Our sentiments on the forced deportation of this extraordinary man have been openly and fully expressed in our preceding numbers. It is indeed to be regretted for the honour of our country, that at a period when the name of England stands so high in military glory, advantage should not have been taken of the opportunity which his surrender gave, to place it equally above contradiction in the renown of magnanimity and forbearance. That some risk would have attended this proceeding, we are ready to admit? but a certain portion of risk seems necessary to the constitution of all great actions, and here the risk was not so great (for he might still have been watched) as to counterbalance the reputation.

In dismissing this subject for the present, it is impossible not to remark, on the extreme eagerness with which our ministerial Papers lay hold of every opportunity to blacken a fallen man. Every species of annoyance that malevolence can dictate or invention supply, every engine of fraud and deception is, at present, employed to destroy the character of Napoleon; who, belied at home and calumniated abroad, stands the general butt of malice and revenge. The town is inundated with fabricated portfolios, exaggerated journals of Spanish campaigns, forged letters of Ney, and accounts of his conduct after the battle of Waterloo, by a man of the name of St. Didier - a wretch, who, having like Fouche betrayed his patron, now deems it necessary to lift up his heel against him. How contrary is such conduct to that resulting from real bravery. The behaviour of the officers and crew of the Bellerophon is a proof of this. They were incapable of insulting over the fallen fortunes of a man who once gave laws to the greater part of the civilized world.? Indeed, if we cast our eyes upon the personal habits and private peculiarities of Napoleon, we shall observe little to censure, and much to admire. If we take into consideration his exemplary emperance, his early rising, his simplicity of dress, his dignity of manner, his prodigious and incredible energy in the Cabinet, and in the field, his ardent love of literature, his undaunted courage, his promptitude of conception and rapidity of execution; if we contemplate the unparalleled celerity and extent of his conquests, and call to mind the circumstance of his having effected the subjugation of Continental Europe before he had attained the age of forty: we shall not be surprised that all the Monarchs of Europe dread the very sound of his name. He has truly said posterity will judge him, and judge him justly.

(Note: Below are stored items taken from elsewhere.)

Learned estimates of DFT results for real and hypothetical materials (not simulated directly):

Within ML-r2SCAN, RbNiF3 (R3c) is found to have a static dielectric constant of 5.9. Within ML-r2SCAN, Na2Te2S3Cl2O3 (I4/mmm) is found to have a static dielectric constant of 26. BaLa2RhO6 (P2_1/c) was studied in ML-PBEsol+U, where its static dielectric constant equals 25. SrMnSO6 (P312) was studied in ML-r²SCAN+U and PBEsol+U, where its static dielectric constant equals 12. Within ML-r²SCAN+U, with HSE06's ε∞, CsFeCr2O8 (P-3) is found to have a static dielectric constant of 9. lithium titanyl arsenate (P2_1/c) was studied in ML-r2SCAN, where its static dielectric constant equals 16. Within ML-r2SCAN, Ba4YRu3O12 (P-1) is found to have a static dielectric constant of 27. Within ML-r²SCAN, with HSE06's ε∞, Ti3Mn7Nb2O21 (P-1) is found to have a static dielectric constant of 29. Within ML-r²SCAN+rVV10, CsSr2Br5 (P2_1/m) is found to have a static dielectric constant of 7. Within ML-r2SCAN, K6MgCl8 (I4/mmm) is found to have a static dielectric constant of 5.4. Dy2MnO4 (Cmce) was studied in ML-r2SCAN, where its static dielectric constant equals 25. Within ML-r2SCAN, CrGeSbO6 (P42nm) is found to have a static dielectric constant of 11.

Crystal	Symmetry	Case	Method	Defect formation enthalpy ΔHf [eV]
Eu6V5F	C2/m, #12	neutral missing vanadium atom (Va_V), V-rich	ML-r²SCAN	0.9
ordered Hf0.9375Ti0.0625O2	P1, #1	neutral missing O atom (v_O), O-rich	ML-r²SCAN	5.9
ordered Zr0.5Ti0.5N	R-3m, #166	neutral missing N atom (v_N), N-rich	ML-r²SCAN	3.3
BeAl2Se4	I-4, #82	neutral missing Se atom (v_Se), Se-rich	ML-r²SCAN	3.6
Zr4WN4	I4/m, #87	neutral missing N atom (v_N), N-rich	ML-r²SCAN	3.5
InZr4Ba3	P63/mmc, #194	neutral missing Ba atom (v_Ba), Ba-rich	ML-r²SCAN	1.1
RuPd2	Immm	neutral Pd vacancy, Pd-rich	ML-r²SCAN	1.5
CuMgWMoSe8	P-1	neutral Se vacancy, Se-rich	ML-r²SCAN	1.0
Y4CuTe4	Pnma	neutral Y vacancy, Y-rich	ML-r2SCAN+rVV10	1.4
NaY3Se4	Pm-3m, #221	neutral missing Y atom (v_Y), Y-rich	ML-r²SCAN	0.9
SrPt3O6	Cmmm, #65	neutral missing O atom (v_O), O-rich	ML-r²SCAN	2.8
Pa2Se4F	R-3m, #166	neutral missing Se atom (v_Se), Se-rich	ML-r²SCAN	2.9
RbPuNiMo2C2O13	Pm, #6	neutral missing O atom (v_O), O-rich	ML-r2SCAN+U	3.4
Y4InAlO	Cmcm, #63	neutral missing O atom (v_O), O-rich	ML-r²SCAN	6.5
Ca4HfO6	R-3c, #167	neutral missing O atom (v_O), O-rich	ML-r²SCAN	6.9
Ta2SiAg10Pd5	Aea2, #41	neutral missing Pd atom (v_Pd), Pd-rich	ML-r²SCAN	1.5
HfTi4C5	I4/mmm	neutral C vacancy, C-rich	ML-r²SCAN	0.4
MgZn7Fe24Se4S28	P-1, #2	neutral missing S atom (v_S), S-rich	ML-r2SCAN+rVV10	3.6
Pb2GeSe4	P21/m, #11	neutral missing Se atom (v_Se), Se-rich	ML-r²SCAN	1.2
Gd5O4(TeO3)2Cl3	C2/m, #12	neutral missing O atom (v_O), O-rich	ML-r2SCANh	3.5
Cu2NiAl	Pmma	neutral Cu vacancy, Cu-rich	ML-r²SCAN	0.8
Cs4TlI5	I4	neutral I vacancy, I-rich	ML-r2SCAN+rVV10	3.4
KSmP2S7	P21/c, #14	neutral missing S atom (v_S), S-rich	ML-r²SCAN	1.2
BeTa2SiO8	I-4m2, #119	neutral missing Ta atom (v_Ta), Ta-rich	ML-r²SCAN	16.4
Rb4C2SeTe	I-4, #82	neutral missing C atom (v_C), C-rich	ML-r²SCAN	2.1
AuYRhPd	F-43m, #216	neutral missing Rh atom (v_Rh), Rh-rich	ML-r²SCAN	0.4
NbAl12	Im-3, #204	neutral missing Al atom (v_Al), Al-rich	ML-r²SCAN	1.2
K3Lu(AsO4)2	P-3, #147	neutral missing As atom (v_As), As-rich	ML-r²SCAN	8.8
KFe(SeO4)2	C2/m, #12	neutral missing O atom (v_O), O-rich	ML-r2SCAN+U	1.3
thulium borate (TmBO3)	Ama2, #40	neutral missing B atom (v_B), B-rich	ML-r²SCAN	9.5
Ag2F	P-3m1	neutral Ag vacancy, Ag-rich	ML-r²SCAN	0.6
Gd6SeO12	R-3, #148	neutral missing Gd atom (v_Gd), Gd-rich	ML-r²SCAN	13.3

1. KCr2Cl6 (Pc, No. 7): ML-r2SCAN+U+rVV10 distance to the next valence band of its spin 0.129 eV
2. BaCu(SO4)2 (C2/m, No. 12): ML-r2SCAN+U distance to the next valence band of its spin 0.372 eV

Much has been said of Bonaparte's want of faith in quitting Elba and landing in France, which we always suspected he was impelled to by the conduct of the Allied Powers. In one of the declarations issued on his landing, he expressly accuses the Allies of an intention to remove him from Elba; and we now learn that a proposition was actually made at the Congress to transfer him to St. Helena as the prisoner of the British Government. This proposition, we have the best authority to state, was made by Telleyrand, strongly seconded by the Spanish Minister, and countenanced by Lord Castlereagh, the opposition of Austria alone prevented its immediate adoption, and the escape of Bonaparte from Elba put a stop to the discussion. But it is stated that Bonaparte, aware of the proposition, and apprehensive that Austria would yield, was urged abruptly to quit Elba and invade France much sooner than his partizans desired or expected. It is added, by our informant, upon whose veracity and intelligence we have utmost reliance, that this proposition was the meditated breach of the Treaty of Fontainebleau, to which our readers may remember Bonaparte pointedly alluded in one of his earliest Proclamations upon his return to France.

When some of the free passages of the English newspapers were read to Bonaparte, or rather when the Countess Bertrand, upon coming to them, suddenly stopped her reading, being unwilling to offend him by the epithets therein lavished on him, Bonaparte desired her to proceed - "It is posterity, Madam, that will judge me justly; these people speak of what they do not understand."